Answer these questions from the news report on Netanyahu below.
(a) What did Netanyahu claim is the "real issue"?
(b) Which CBS program interviewed him?
(c) What kind of commission of inquiry has he refused to form?

▶ **Source extract**
==================================================

Netanyahu concedes he bears some responsibility for Oct. 7, but says ‘everyone’ shares it
Prime Minister Benjamin Netanyahu appeared to acknowledge he bears some responsibility for the failures that enabled Hamas’s cross-border invasion and onslaught of October 7, 2023, but claimed that “everyone” from the top to the bottom of the political, military, and security hierarchies bears responsibility as well, and the “real issue” is what has happened since that day and not what preceded it.
Asked during a wide-ranging interview with CBS’s “60 Minutes” how it is that all those who were in charge of security during the attack have quit or been fired except him, Netanyahu claimed some departed because their terms were up, and only one or two “claimed they took responsibility, but it’s not clear what — what does that mean, you know? What is their responsibility?”
The remarks appeared in an off-mic section of the interview that wasn’t aired on Sunday, and only in CBS’s full transcript.
“Let’s look at the political echelon, military echelon, the security echelon. Let’s look down at everyone, and everybody bears some responsibility. Yeah, from the top, from the prime minister down,” he said, going on to repeat his proposal for a politically appointed commission of inquiry instead of an independent state commission of inquiry, the country’s highest form of inquiry, which he has refused to form.

==================================================

▶ **Information provided**
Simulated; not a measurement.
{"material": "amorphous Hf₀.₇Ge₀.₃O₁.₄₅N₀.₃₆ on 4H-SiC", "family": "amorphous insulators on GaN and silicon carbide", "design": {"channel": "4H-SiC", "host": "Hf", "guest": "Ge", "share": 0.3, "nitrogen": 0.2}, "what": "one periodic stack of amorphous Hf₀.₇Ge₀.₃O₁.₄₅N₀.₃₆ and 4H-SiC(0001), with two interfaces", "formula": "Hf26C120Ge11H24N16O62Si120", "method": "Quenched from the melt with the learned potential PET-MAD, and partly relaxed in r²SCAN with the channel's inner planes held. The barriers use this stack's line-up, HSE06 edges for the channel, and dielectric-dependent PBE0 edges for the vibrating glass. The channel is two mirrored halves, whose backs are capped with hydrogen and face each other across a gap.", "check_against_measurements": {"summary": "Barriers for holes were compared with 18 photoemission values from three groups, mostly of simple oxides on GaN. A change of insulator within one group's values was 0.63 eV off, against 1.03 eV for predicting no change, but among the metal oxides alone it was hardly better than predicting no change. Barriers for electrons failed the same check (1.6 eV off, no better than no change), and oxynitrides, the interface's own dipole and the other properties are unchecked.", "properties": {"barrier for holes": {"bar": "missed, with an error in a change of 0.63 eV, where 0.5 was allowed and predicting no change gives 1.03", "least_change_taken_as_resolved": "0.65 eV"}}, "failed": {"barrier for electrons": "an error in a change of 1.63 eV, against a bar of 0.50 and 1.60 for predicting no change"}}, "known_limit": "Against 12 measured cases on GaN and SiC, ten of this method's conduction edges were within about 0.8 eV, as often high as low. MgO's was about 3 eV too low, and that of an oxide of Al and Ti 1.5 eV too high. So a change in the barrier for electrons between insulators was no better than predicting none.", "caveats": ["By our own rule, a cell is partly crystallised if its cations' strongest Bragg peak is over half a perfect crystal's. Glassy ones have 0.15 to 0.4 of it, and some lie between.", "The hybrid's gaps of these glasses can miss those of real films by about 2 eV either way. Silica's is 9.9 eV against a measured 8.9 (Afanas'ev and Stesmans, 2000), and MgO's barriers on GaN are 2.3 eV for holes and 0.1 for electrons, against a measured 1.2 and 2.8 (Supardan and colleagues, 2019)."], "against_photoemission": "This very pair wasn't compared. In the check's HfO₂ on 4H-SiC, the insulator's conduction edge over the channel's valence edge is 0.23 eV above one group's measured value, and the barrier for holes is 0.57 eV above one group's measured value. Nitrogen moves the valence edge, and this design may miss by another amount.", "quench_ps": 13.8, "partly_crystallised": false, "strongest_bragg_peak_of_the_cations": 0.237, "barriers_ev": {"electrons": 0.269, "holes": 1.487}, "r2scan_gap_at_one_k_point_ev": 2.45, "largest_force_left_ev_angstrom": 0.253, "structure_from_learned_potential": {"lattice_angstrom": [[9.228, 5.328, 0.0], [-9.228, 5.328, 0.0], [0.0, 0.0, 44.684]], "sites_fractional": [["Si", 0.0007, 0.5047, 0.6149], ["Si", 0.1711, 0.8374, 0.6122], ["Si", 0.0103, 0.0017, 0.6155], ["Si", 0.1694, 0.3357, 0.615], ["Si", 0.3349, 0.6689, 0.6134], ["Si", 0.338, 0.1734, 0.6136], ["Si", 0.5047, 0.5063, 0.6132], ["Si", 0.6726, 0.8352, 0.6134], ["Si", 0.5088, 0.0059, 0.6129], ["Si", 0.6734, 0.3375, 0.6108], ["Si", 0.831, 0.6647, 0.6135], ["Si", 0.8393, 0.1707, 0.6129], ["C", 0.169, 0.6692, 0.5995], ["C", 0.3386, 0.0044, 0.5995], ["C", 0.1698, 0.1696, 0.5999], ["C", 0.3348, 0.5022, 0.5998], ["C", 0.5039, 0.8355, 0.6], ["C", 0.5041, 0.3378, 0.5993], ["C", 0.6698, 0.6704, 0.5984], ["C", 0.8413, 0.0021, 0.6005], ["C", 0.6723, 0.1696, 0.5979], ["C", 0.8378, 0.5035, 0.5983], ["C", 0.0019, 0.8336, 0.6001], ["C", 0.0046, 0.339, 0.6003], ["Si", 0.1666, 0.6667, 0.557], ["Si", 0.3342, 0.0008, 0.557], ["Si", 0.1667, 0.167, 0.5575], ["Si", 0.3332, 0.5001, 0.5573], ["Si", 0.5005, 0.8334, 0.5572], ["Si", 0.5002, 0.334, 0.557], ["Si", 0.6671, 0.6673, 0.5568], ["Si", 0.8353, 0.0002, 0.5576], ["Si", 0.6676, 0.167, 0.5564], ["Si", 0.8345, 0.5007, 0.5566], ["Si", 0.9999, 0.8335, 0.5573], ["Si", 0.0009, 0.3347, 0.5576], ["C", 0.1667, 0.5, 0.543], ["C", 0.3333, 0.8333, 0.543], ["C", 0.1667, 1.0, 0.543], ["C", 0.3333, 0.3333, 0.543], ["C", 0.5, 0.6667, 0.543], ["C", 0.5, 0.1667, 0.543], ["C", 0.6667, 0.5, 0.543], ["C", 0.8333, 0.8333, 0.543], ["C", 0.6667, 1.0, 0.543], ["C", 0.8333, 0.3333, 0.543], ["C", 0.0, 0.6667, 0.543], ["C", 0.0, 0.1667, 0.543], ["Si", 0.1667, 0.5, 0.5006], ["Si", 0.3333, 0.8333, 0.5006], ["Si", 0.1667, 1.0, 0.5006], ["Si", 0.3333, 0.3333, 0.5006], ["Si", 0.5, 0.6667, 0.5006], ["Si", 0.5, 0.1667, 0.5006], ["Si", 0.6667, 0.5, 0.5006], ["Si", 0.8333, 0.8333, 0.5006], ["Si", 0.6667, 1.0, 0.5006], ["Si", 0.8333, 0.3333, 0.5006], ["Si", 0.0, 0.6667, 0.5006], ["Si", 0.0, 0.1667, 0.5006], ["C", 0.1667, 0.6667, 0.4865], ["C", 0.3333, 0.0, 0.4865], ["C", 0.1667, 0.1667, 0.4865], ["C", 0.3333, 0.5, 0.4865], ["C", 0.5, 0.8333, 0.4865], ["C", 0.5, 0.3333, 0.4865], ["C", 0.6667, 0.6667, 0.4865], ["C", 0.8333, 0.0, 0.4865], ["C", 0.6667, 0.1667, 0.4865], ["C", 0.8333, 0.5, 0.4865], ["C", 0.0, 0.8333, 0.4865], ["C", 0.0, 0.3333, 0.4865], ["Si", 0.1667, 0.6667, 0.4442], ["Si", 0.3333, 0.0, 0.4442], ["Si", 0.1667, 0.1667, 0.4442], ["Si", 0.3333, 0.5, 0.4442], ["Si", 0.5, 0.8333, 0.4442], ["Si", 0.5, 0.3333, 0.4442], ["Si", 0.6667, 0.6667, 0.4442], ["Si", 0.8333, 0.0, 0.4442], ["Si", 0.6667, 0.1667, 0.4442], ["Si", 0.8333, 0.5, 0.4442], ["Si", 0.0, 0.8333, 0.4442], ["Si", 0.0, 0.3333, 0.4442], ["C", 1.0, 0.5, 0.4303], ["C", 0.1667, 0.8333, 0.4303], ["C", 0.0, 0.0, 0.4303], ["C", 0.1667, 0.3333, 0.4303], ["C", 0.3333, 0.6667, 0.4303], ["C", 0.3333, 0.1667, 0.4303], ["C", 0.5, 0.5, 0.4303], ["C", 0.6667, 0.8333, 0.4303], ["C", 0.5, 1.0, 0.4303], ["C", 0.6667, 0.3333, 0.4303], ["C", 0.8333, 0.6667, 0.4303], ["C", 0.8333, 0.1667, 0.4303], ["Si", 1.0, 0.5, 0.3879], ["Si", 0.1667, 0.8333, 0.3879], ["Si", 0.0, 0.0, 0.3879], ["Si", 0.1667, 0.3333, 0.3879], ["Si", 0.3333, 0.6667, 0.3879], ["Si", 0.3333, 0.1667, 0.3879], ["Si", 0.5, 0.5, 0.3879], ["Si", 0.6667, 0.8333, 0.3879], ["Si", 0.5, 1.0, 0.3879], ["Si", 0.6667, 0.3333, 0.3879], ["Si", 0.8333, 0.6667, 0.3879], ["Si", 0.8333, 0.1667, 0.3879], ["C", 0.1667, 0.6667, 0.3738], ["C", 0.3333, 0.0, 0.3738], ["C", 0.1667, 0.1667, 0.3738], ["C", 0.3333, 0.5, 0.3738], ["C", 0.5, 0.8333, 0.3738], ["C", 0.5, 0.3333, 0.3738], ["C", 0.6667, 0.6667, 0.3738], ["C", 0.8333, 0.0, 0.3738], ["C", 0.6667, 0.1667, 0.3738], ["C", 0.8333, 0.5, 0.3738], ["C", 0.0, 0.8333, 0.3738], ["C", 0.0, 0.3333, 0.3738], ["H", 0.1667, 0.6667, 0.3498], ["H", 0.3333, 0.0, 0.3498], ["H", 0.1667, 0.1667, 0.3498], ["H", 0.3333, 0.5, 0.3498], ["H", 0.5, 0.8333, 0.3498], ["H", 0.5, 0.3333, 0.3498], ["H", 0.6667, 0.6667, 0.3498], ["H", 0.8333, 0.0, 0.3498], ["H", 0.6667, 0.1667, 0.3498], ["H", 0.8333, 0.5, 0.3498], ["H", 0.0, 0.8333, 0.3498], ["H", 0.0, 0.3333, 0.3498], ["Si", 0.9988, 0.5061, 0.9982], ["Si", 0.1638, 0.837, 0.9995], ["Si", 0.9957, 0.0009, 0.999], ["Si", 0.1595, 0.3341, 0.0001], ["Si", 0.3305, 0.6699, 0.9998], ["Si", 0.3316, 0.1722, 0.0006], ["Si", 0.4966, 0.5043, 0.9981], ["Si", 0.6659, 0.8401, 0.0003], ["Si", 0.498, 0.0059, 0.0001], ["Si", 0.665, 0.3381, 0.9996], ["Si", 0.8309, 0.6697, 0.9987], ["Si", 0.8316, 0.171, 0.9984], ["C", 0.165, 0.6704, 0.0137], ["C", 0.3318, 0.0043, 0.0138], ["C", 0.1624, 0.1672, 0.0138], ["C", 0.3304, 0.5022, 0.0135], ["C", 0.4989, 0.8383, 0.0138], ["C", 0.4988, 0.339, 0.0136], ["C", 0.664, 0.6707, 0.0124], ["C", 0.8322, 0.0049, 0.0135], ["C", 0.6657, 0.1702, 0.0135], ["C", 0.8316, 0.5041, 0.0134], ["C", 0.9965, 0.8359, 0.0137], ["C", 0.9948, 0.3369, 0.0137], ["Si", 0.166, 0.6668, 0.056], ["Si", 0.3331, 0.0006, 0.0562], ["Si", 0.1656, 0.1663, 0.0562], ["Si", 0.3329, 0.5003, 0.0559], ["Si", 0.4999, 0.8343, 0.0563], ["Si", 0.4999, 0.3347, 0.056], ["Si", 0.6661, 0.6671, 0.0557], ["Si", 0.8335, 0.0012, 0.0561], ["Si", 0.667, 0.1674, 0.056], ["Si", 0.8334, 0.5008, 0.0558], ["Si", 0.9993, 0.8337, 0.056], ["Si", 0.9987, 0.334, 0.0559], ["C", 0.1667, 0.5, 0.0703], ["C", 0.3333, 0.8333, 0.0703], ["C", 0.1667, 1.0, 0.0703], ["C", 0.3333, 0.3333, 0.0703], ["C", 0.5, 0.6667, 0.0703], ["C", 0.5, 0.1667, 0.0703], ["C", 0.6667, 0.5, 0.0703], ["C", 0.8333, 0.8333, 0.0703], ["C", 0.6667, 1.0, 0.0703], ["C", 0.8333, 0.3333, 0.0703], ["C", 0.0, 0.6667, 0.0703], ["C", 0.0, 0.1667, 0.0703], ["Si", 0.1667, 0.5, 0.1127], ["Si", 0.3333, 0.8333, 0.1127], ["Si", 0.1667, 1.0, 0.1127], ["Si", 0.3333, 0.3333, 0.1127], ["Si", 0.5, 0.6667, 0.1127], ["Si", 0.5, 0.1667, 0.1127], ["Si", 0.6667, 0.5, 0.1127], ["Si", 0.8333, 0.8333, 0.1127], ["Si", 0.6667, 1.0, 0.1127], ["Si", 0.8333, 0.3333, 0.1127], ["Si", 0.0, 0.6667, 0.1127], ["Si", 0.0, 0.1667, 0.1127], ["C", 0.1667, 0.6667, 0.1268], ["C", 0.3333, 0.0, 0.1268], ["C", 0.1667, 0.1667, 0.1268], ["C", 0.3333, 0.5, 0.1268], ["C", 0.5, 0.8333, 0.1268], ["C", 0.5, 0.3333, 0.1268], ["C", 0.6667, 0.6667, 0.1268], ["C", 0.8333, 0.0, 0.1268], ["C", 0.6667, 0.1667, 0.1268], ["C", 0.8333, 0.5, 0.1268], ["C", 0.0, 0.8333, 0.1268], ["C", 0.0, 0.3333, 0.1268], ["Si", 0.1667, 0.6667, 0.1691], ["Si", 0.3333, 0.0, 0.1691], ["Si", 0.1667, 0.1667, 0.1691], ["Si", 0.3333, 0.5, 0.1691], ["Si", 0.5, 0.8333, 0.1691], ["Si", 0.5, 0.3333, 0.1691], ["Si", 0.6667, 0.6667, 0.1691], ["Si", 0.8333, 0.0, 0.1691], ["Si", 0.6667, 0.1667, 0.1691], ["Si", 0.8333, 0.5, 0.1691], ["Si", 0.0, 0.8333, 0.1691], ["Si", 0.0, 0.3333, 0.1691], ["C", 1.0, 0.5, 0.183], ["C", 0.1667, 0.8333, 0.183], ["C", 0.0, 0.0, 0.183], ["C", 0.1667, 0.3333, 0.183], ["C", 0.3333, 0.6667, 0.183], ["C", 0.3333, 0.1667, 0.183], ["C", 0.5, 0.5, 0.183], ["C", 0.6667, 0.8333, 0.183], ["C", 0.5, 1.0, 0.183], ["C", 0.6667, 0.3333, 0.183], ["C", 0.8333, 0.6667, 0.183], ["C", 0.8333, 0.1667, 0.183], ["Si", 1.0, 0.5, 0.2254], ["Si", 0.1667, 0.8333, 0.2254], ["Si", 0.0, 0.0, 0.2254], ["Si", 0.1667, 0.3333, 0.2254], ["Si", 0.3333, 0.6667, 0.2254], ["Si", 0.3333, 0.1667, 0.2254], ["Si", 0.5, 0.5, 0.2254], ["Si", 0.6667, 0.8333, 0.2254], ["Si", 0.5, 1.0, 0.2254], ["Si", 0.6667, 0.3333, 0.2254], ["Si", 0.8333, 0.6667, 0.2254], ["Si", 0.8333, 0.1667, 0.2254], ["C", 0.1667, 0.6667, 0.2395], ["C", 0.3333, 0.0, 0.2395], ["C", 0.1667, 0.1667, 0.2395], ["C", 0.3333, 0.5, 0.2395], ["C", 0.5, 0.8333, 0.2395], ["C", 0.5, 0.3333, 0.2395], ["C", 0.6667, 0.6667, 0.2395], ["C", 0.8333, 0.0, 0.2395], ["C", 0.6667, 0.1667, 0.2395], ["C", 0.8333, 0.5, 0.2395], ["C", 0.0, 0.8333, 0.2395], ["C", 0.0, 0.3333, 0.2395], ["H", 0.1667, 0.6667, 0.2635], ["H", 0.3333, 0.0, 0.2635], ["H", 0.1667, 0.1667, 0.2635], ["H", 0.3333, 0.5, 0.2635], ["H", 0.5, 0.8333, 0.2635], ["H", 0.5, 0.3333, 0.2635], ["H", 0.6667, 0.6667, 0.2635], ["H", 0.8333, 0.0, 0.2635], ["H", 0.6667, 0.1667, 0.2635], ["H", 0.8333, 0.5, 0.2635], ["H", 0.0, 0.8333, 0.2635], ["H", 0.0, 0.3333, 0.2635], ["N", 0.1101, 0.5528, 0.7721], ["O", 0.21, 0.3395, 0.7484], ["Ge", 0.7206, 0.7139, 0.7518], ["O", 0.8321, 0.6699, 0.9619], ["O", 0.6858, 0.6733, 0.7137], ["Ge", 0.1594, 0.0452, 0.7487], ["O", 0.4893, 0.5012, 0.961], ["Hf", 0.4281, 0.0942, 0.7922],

==================================================

▶ **Expected output**
(a) He claimed it is what has happened since October 7, 2023, and not what preceded that day.
(b) He was interviewed by "60 Minutes."
(c) He has refused to form an independent state commission of inquiry.